Reports of killings and detentions of minors during the January 2026 uprising expose a deepening human rights and educational crisis in Iran.
The killing and arrest of schoolchildren during the January 2026 nationwide protests mark one of the most alarming chapters in Iran’s ongoing unrest.
According to multiple reports emerging from inside the country, students under the age of 18 participated in large numbers in demonstrations across more than 400 cities. Some were killed. Many were detained. Families have since described searching from prison to prison without clear information about the whereabouts of their children.
For a government that insists it maintains social order, the image of minors being arrested—and in some cases reportedly shot—has created a crisis that even state-affiliated media can no longer fully ignore.
When Protest Reaches the School Gates
On February 3, state-linked outlet Tose’e Irani published an interview with education expert Mohammad Reza Niknejad. In it, he acknowledged that the arrest of schoolchildren is no longer an isolated occurrence:
“The arrest of students—at an age when the law still recognizes them as ‘children’—is no longer a marginal or exceptional piece of news; it has become a worrying part of the daily reality of recent protests.”
He admitted that official statistics are unavailable, and that information largely comes from families, lawyers, and informal networks. The absence of transparency, he noted, has intensified public anxiety.
His most striking question was simple yet revealing:
How did protest reach the school?
A Generation Connected to the World
Niknejad rejected the idea that student participation has a single cause. He pointed to what he described as the “internet generation”—young people who compare their lives with peers across the globe.
Unlike previous generations, Iranian teenagers grow up with access—despite heavy censorship—to social media and international content. They are acutely aware of global educational standards, economic opportunities, and social freedoms.
The contrast is stark.
Iran’s students face economic hardship at home, high youth unemployment prospects, strict social regulations, and limited political freedoms under the rule of Supreme Leader Ali Khamenei. Many families struggle financially, and that pressure transfers directly to children.
Niknejad identified hopelessness as a central driver. Teenagers, he said, increasingly question the value of studying when they see little prospect for a stable or prosperous future.
Schools No Longer Safe Spaces
One of the most troubling elements of the interview was Niknejad’s acknowledgment that schools themselves no longer feel safe.
He stated that arrests have reportedly occurred not only in the streets but also near or around schools. When the detention of minors becomes routine news, public trust in educational institutions erodes.
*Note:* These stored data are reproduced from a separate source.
Relaxed structures: P6/mmm ScB2(11-20) on Pm-3m TbMg(100)

3 cells of ScB2(11-20) on 4 of TbMg(100), with [1-100] along [011]; the film is strained by +1.2% and −1.6% in the plane and +0.1% along its normal. The learned potential PET-MAD placed the film on the substrate, for up to three pairs of terminations. DFT then relaxed up to 6 Å on each side of the interface, with the rest of the substrate held and the rest of the film rigid, and the same atoms of each slab alone.

The interface (48 B, 16 Mg, 24 Sc and 16 Tb atoms), relaxed in r2SCAN+rVV10:
104
Lattice="3.7885 3.7885 0 -7.577 7.577 0 0 0 40.32" pbc="T T F"
Mg 1.894 1.894 6.848
Mg -1.895 5.682 6.848
Mg 1.894 5.682 6.848
Mg -1.895 9.471 6.848
Tb -0.002 3.788 8.802
Tb 3.786 3.788 8.802
Tb -3.791 7.576 8.802
Tb -0.002 7.576 8.802
Mg -1.893 1.894 10.717
Mg -5.681 5.682 10.717
Mg -1.893 5.682 10.717
Mg -5.681 9.471 10.717
Tb 0 0 12.598
Tb -3.788 3.788 12.598
Tb 0 3.788 12.598
Tb -3.788 7.577 12.598
Mg -1.894 1.894 14.493
Mg 1.894 1.894 14.493
Mg -5.683 5.683 14.493
Mg -1.894 5.683 14.493
Tb 0.003 3.791 16.333
Tb -3.79 7.575 16.284
Tb -0.025 0.029 16.434
Tb -3.759 3.763 16.435
Mg -1.899 9.466 17.91
Mg -1.889 1.899 18.052
Mg -2.221 6.029 18.813
Mg -5.339 9.148 18.808
Tb 0.008 3.797 19.816
Tb -0.501 0.527 20.665
Tb -3.261 3.287 20.665
Tb -5.663 5.702 20.848
B -1.252 2.537 22.423
Sc 1.364 2.456 22.419
B 1.283 5.072 22.425
Sc -1.333 5.153 22.418
Sc -3.772 7.594 22.479
B -3.836 5.077 22.606
B -6.289 7.53 22.606
B -1.256 7.657 22.605
B -3.709 10.11 22.605
Sc -0.626 0.658 24.02
Sc -3.131 3.163 24.02
B -0.609 3.18 23.988
B 0.641 4.43 23.988
Sc -5.667 5.699 24.111
B -3.147 5.708 24.087
B -1.887 6.968 24.088
B -5.658 8.22 24.087
B -4.398 9.479 24.087
B -1.246 2.543 25.596
Sc 1.274 2.546 25.605
Sc -1.243 5.064 25.605
B 1.277 5.067 25.596
Sc -3.773 7.593 25.645
B -3.767 5.062 25.65
B -6.304 7.6 25.65
B -1.241 7.588 25.65
B -3.779 10.125 25.65
Sc -0.623 0.655 27.193
Sc -3.135 3.167 27.193
B -0.612 3.178 27.183
B 0.643 4.433 27.184
Sc -5.667 5.699 27.212
B -3.133 5.697 27.208
B -1.876 6.953 27.208
B -5.669 8.233 27.208
B -4.413 9.49 27.208
B -1.247 2.542 28.768
Sc 1.279 2.542 28.768
B -3.773 5.068 28.768
Sc -1.247 5.068 28.768
B 1.278 5.068 28.768
B -6.298 7.594 28.768
Sc -3.773 7.593 28.768
B -1.247 7.593 28.768
B -3.773 10.119 28.768
Sc -0.615 0.649 30.337
Sc -3.14 3.175 30.337
B -0.615 3.172 30.319
B 0.648 4.435 30.318
Sc -5.666 5.701 30.337
B -3.141 5.697 30.319
B -1.878 6.961 30.318
B -5.666 8.223 30.319
B -4.403 9.487 30.318
Sc 1.28 2.542 31.847
Sc -1.246 5.068 31.847
Sc -3.772 7.594 31.847
B -1.263 2.524 31.905
B -3.789 5.049 31.905
B 1.295 5.083 31.905
B -6.315 7.575 31.905
B -1.231 7.608 31.905
B -3.756 10.134 31.905
B -0.555 3.236 33.291
B 0.583 4.371 33.288
B -3.08 5.761 33.291
B -1.942 6.896 33.288
B -5.606 8.287 33.291
B -4.468 9.422 33.288
Sc -0.613 0.647 33.522
Sc -3.138 3.173 33.522
Sc -5.664 5.699 33.522

The strained slab of P6/mmm ScB2(11-20) alone (48 B and 24 Sc atoms), relaxed in r2SCAN+rVV10:
72
Lattice="3.7885 3.7885 0 -7.577 7.577 0 0 0 25.6" pbc="T T F"
Sc 1.28 2.546 7.184
Sc -1.246 5.072 7.184
Sc -3.771 7.598 7.184
B -1.306 2.486 7.459
B -3.832 5.012 7.459
B 1.339 5.131 7.458
B -6.357 7.538 7.459
B -1.187 7.657 7.458
B -3.712 10.183 7.458
Sc -0.615 0.652 8.895
Sc -3.14 3.178 8.895
B -0.599 3.193 8.861
B 0.632 4.425 8.861
Sc -5.666 5.703 8.895
B -3.125 5.719 8.861
B -1.893 6.951 8.861
B -5.651 8.245 8.861
B -4.419 9.476 8.861
Sc 1.279 2.546 10.421
Sc -1.246 5.072 10.421
Sc -3.772 7.598 10.421
B -1.247 2.545 10.454
B -3.773 5.071 10.454
B 1.28 5.073 10.454
B -6.299 7.597 10.454
B -1.245 7.599 10.454
B -3.771 10.124 10.454
Sc -0.615 0.652 12.009
Sc -3.141 3.178 12.009
B -0.609 3.183 12.013
B 0.642 4.435 12.013
Sc -5.666 5.703 12.009
B -3.135 5.709 12.013
B -1.884 6.96 12.013
B -5.661 8.235 12.013
B -4.409 9.486 12.013
B -1.246 2.546 13.58
Sc 1.279 2.546 13.58
B -3.772 5.072 13.58
Sc -1.246 5.072 13.58
B 1.279 5.072 13.58
B -6.298 7.598 13.58
Sc -3.772 7.598 13.58
B -1.246 7.598 13.58
B -3.772 10.123 13.58
Sc -0.614 0.654 15.149
Sc -3.14 3.179 15.149
B -0.614 3.176 15.131
B 0.649 4.44 15.13
Sc -5.665 5.705 15.149
B -3.14 5.702 15.131
B -1.877 6.965 15.13
B -5.666 8.227 15.131
B -4.403 9.491 15.13
B -1.263 2.528 16.718
Sc 1.28 2.546 16.66
B -3.788 5.053 16.718
Sc -1.245 5.072 16.66
B 1.296 5.087 16.717
B -6.314 7.579 16.718
Sc -3.771 7.598 16.66
B -1.23 7.612 16.717
B -3.756 10.138 16.717
B -0.554 3.24 18.103
B 0.584 4.375 18.1
B -3.08 5.766 18.103
B -1.942 6.901 18.1
B -5.605 8.291 18.103
B -4.467 9.426 18.1
Sc -0.612 0.652 18.334
Sc -3.138 3.177 18.334
Sc -5.663 5.703 18.334

The interface (48 B, 16 Mg, 24 Sc and 16 Tb atoms), relaxed in r2SCAN+rVV10:
104
Lattice="3.7885 3.7885 0 -7.577 7.577 0 0 0 40.32" pbc="T T F"
Tb -0.003 3.79 7.055
Tb 3.786 3.79 7.055
Tb -3.791 7.579 7.055
Tb -0.003 7.579 7.055
Mg -1.895 1.897 8.895
Mg 1.894 1.897 8.895
Mg -5.683 5.685 8.895
Mg -1.895 5.685 8.895
Tb -0.004 3.791 10.797
Tb 3.785 3.791 10.797
Tb -3.792 7.58 10.797
Tb -0.004 7.58 10.797
Mg -1.894 1.894 12.698
Mg 1.894 1.894 12.698
Mg -5.683 5.683 12.698
Mg -1.894 5.683 12.698
Tb 0 0 14.592
Tb -3.788 3.788 14.592
Tb 0 3.788 14.592
Tb -3.788 7.577 14.592
Mg 1.892 5.683 16.355
Mg -5.617 9.405 16.546
Mg -1.958 5.746 16.554
Mg -1.895 9.47 16.641
Tb 0.002 3.784 17.868
Tb -3.791 7.577 18.39
Tb 3.342 4.231 19.031
Tb 0.456 7.117 19.048
Mg -1.891 9.465 20.003
Mg -2.328 6.11 20.74
Mg -5.252 9.034 20.74
Mg 0 3.78 20.863
Sc 1.895 5.674 22.154
B -4.389 6.969 22.242
Sc -0.58 8.149 22.238
B -3.189 8.169 22.242
Sc -3.209 10.778 22.237
B 0.641 1.932 22.365
B 1.848 3.139 22.366
B -1.849 4.421 22.362
B -0.64 5.629 22.362
B -0.013 1.255 23.832
B -2.525 3.767 23.831
Sc 0 3.781 23.847
B 2.525 3.793 23.832
B -5.057 6.3 23.764
Sc -2.522 6.303 23.813
B 0.013 6.305 23.831
Sc -5.054 8.835 23.814
B -2.52 8.838 23.764
B 0.63 1.889 25.403
B 1.892 3.151 25.403
B -1.892 4.41 25.402
B -0.63 5.672 25.402
Sc 1.894 5.675 25.395
B -4.417 6.94 25.368
B -3.159 8.198 25.368
Sc -0.635 8.204 25.368
Sc -3.154 10.723 25.368
B -5.055 6.302 26.942
B -2.522 8.836 26.942
B -0.003 1.249 26.958
B -2.531 3.778 26.958
Sc 0 3.78 26.968
B 2.531 3.783 26.959
Sc -2.527 6.308 26.958
B 0.003 6.312 26.958
Sc -5.05 8.83 26.958
B 0.631 1.886 28.523
B 1.894 3.149 28.523
B -1.894 4.412 28.523
B -0.632 5.675 28.523
Sc 1.894 5.675 28.523
B -4.42 6.937 28.523
B -3.157 8.2 28.523
Sc -0.632 8.2 28.523
Sc -3.157 10.726 28.523
B 0.001 1.254 30.072
B -2.525 3.779 30.072
Sc 0.001 3.782 30.091
B 2.526 3.779 30.073
B -5.051 6.305 30.072
Sc -2.525 6.307 30.091
B 0.001 6.304 30.073
Sc -5.05 8.833 30.091
B -2.525 8.83 30.073
Sc 1.895 5.675 31.602
Sc -0.63 8.2 31.602
Sc -3.156 10.726 31.602
B 0.648 1.901 31.659
B 1.878 3.13 31.66
B -1.878 4.426 31.659
B -0.648 5.656 31.66
B -4.404 6.952 31.659
B -3.173 8.182 31.66
B -0.064 1.189 33.042
B -2.59 3.715 33.042
B 2.587 3.842 33.045
B -5.115 6.24 33.042
B 0.061 6.368 33.045
B -2.465 8.894 33.045
Sc 0.003 3.78 33.277
Sc -2.523 6.305 33.277
Sc -5.048 8.831 33.277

In some cities, schools have reportedly operated semi-closed. Attendance has declined. Open discussion has narrowed.
“Today,” Niknejad observed, “schools are full of protest, criticism, resentment, and anger. The teacher who is supposed to calm students is often angrier than anyone else.”
Teachers Under Pressure
The crisis does not stop with students.
Teachers in Iran face low wages, economic hardship, and increasing surveillance. Some have themselves been detained for supporting protests or voicing criticism.
In such an environment, the education system faces a dual crisis: economic strain and political repression.
Niknejad also raised the issue of educational inequality. Although Iran’s constitution promises free education, families—even in deprived areas—often bear significant costs. The expansion of privatized schooling has deepened perceptions of injustice.
For teenagers already confronting limited economic prospects, this inequity fuels frustration.
A Human Rights Crisis
Reports from families indicate that many detainees are under 18. Lawyers have cited restricted access to their young clients. Official silence persists regarding precise numbers.
The arrest of schoolchildren is not only an educational crisis—it is a human rights crisis.
Under international law, minors are entitled to special protections. Security responses involving lethal force or opaque detention practices raise serious legal and ethical concerns.
The government, meanwhile, has frequently labeled protesters as “rioters” or “terrorists,” language that lowers the threshold for severe crackdowns.
Structural Deadlock
The broader issue extends beyond a single protest wave.
For more than four decades, Iran’s ruling system has relied heavily on security-based responses to dissent. The participation of teenagers in nationwide protests suggests that dissatisfaction now reaches into the youngest politically conscious segments of society.
When minors conclude that they have no future within existing political and economic structures, the implications are profound.
The January 2026 uprising—and the reported arrest of schoolchildren across hundreds of cities—signals that the divide between the state and its youth is widening. Repression may suppress demonstrations temporarily, but it does not address underlying grievances: economic precarity, restricted freedoms, and systemic inequality.
History over the past four decades shows that cycles of protest and repression have repeated rather than resolved.
When protest reaches the classroom, it is no longer a marginal political event. It is a structural alarm bell.